Sound and Vision: Why Is the World So Obsessed with Lionel Richie Right Now?
posted in: Features • Pop
Life is full of surprises, and sometimes, so is pop music. In recent weeks, it’s recovered its long-dormant ability to shock, or at least catch us off guard with the unlikely hit, or the unexpected comeback.
Several months ago, I never dreamed I would ever ask the question that is the title of this article. It had been more than twenty-five years since Lionel Richie’s commercial heyday, and on the charts, he had been succeeded by younger romantic leads in pop and R&B many times over (Babyface, Usher, Ne-Yo, among others).
Then came one of those surprise developments seldom seen in pop anymore: On Billboard magazine’s Top 200 album chart for the week following the March 26 release of Tuskegee, Richie’s first studio album since 2009’s Just Go (which didn’t make the US Top 20 and failed to go gold), he debuted at No. 2 with first-week sales of 199,000 copies, right behind Madonna’s latest, MDNA.
How did he pull off such a stunning commercial comeback? Did people get confused and think the album was a belated companion piece to Red Tails, the recent feature film about World War II’s Tuskegee Airmen?
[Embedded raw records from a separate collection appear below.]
Computed values

1. Sr5Se4Te [Immm], +3.6% uniaxial strain along [001], other dimensions held: optB88-vdW calculated band gap 2.25 eV
2. RbHS [Cmcm], at 3 GPa, starting from the Ama2 structure: HSE06+BSE real part of the complex refractive index at 589 nm with excitonic effects 1.997
3. MgBeGe2P4 [I-4], (001) biaxial strain, ε = -3.6%: HSE06 hybrid DFT calculated band gap 1.68 eV
4. Ga2Al2As3Bi [Cmm2]: PET-OMAD-S (machine-learned potential) K0 56 GPa
5. TiPt [Cmcm]: OFR2 calculated band gap 0.00 eV
6. Y2Sc6N [Fm-3m]: r2SCAN meta-GGA density of states N(E) averaged over approximately EF ± 0.2 eV 1.746 states/eV per atom
7. Ca2Pd3In [R-3m]: DFT (PBEsol) (remark: without LO-TO splitting) highest optical phonon frequency at Γ 246 cm^-1
8. Au5In [C2/m]: PET-OMat-S (machine-learned potential) cell volume per atom 18.6 Å3/atom
9. Pb2SrHf2O7 [I4/mmm]: HISS+SOC calculated minimum direct band gap 3.684 eV
10. ZrSSe [P63mc]: r²SCAN+D3(BJ) formation enthalpy -1.72 eV/atom
11. Au3Ag3Sn2 [P-6m2]: DFT (PBEsol) cell volume per atom 18.4 Å3/atom
12. WSCl4 [P-1], at a pressure of 1.5 GPa: HSE06+D3(BJ) lowest zone-center optical phonon frequency (negative if imaginary) 55.58 cm^-1
13. CsLiZrF6 [P312]: DFT (PBEsol) cell volume per atom 18.5 Å3/atom
14. Zr2Nb2CO3 [Cmmm]: MACE-MPA-0 (machine-learned potential) (remark: doubtful: it relaxed to a cell whose proportions differ from the given one's by over 8%) formation enthalpy -1.79 eV/atom
15. Ca3AlN3 [P4/mmm], +1% uniaxial strain along [001]: DFT (PBEsol) (remark: without LO-TO splitting) highest optical phonon frequency at Γ 944 cm^-1
16. Cs2PdTe2 [Immm]: r2SCAN meta-GGA direction-averaged hole mass mh (harmonic mean) 0.812 m₀
17. wolframite-type ScNbO4 [P2/c]: r2SCAN meta-GGA calculated band gap 3.98 eV [measured: band gap 4.8 eV (monoclinic wolframite-type, powder, UV-vis diffuse reflectance)]
18. Ta2V4C3N3 [P3m1], lattice parameters set to Ta2Nb4C3N3 values: r²SCAN+SOC density of states N(E) averaged over approximately EF ± 0.4 eV 0.594 states/eV per atom
19. GaSbO4 [F-43m]: DFT (PBEsol) (remark: doubtful: two programs disagree under PBEsol) cell volume per atom 25.0 Å3/atom
20. Ca8AgAu3 [P422]: AM05 cell volume per atom 29.0 Å3/atom
21. GaAlBP3 [Imm2], lattice parameters set to GaAlBAs3 values: PBEsol+D3(BJ)-ATM calculated band gap 0.88 eV
22. HfZr2N4 [Cm]: RPA@r²SCAN formation enthalpy -1.66 eV/atom
23. ordered Sr0.5Ca0.5Br [R-3m], +3% [1-100] uniaxial strain: PET-OMat-S (machine-learned potential) (remark: without LO-TO splitting) highest optical phonon frequency at Γ 148 cm^-1
24. 1T-Sc2CCl2 [P-3m1]: HISS calculated band gap 2.01 eV
25. HfZrPtS6 [P3m1], +2.25% biaxial strain in the (0001) plane: PET-OMAD-S+D3(BJ) (machine-learned potential) (remark: without LO-TO splitting) highest optical phonon frequency at Γ 342 cm^-1
26. Cs2AuAs [Cmcm], (001) biaxial strain, ε = +0.75%: PET-MAD-S 1.6 (machine-learned potential) strain-induced change in total energy 0.429 meV/atom, direction-averaged in-plane stress σip (positive for tension) 0.242 GPa
27. In2Ga2AsSbP2 [Pm], at a pressure of 2 GPa: HSE06 hybrid DFT calculated minimum direct band gap 0.776 eV
28. Ti3NbCo4Ni2Al2 [Cm]: DFT (PBEsol) K0 185 GPa
29. InGa3P3Sb [R3m], -0.5% biaxial strain in the (0001) plane: r2SCAN meta-GGA lowest zone-center optical phonon frequency (negative if imaginary) 45.55 cm^-1
30. CsKSb2SSe3 [P1], (001) biaxial strain, ε = -0.75%: DFT (PBEsol) lowest zone-center optical phonon frequency (negative if imaginary) 23.85 cm^-1, average electronic part of the relative permittivity 5.939, directionally averaged long-wavelength refractive index 2.437
31. CaRhGe3 [I4mm]: DFT (PBEsol) C33 149.3 GPa, C44 30.50 GPa, orientationally averaged unscreened plasma frequency 4.319 eV, Drude ħω_p (ab-plane component) 4.035 eV, bare c-axis plasma frequency ωp,c 4.838 eV, ⟨ρλ⟩ (orientational average) 17.50 10⁻¹⁶ Ω m²
32. BeCdSe2 [Pmc21]: PET-OMAD-S (machine-learned potential) Hill-averaged shear modulus GH 26.75 GPa, Young's modulus (Voigt–Reuss–Hill average) 70.00 GPa, VRH Poisson's ratio 0.308, speed of sound (longitudinal, polycrystalline) 4.270 km s⁻¹, speed of sound (shear waves, polycrystal) 2.247 km s⁻¹, elastic Debye temperature θD 267.4 K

The out-of-the-box success of Tuskegee probably had more to do with a can’t-miss premise that previously worked for Frank Sinatra, Santana, Ray Charles and Tony Bennett, among others, leading to gold, platinum and Album of the Year GRAMMY Awards. The excellent, time-tested concept: a duets album. Veteran hooks up with fellow icons and newfangled talent on his/her greatest hits and/or brand new tunes.
Just in case that wasn’t ammunition enough for a full-on pop-chart assault, Richie’s ace publicity campaign (which included a March gig as mentor for Team Christina Aguilera on NBC’s The Voice, a March 14 performance at SXSW, and an appearance at the April 1 Academy of Country Music Awards, where he sang You Are with Blake Shelton) fueled the heat. Steadily-building fan interest kept things boiling: While Madonna’s MDNA plummeted to No. 34 after four weeks, Tuskegee continued to soar, reaching No. 1 in its third week and staying there the following week.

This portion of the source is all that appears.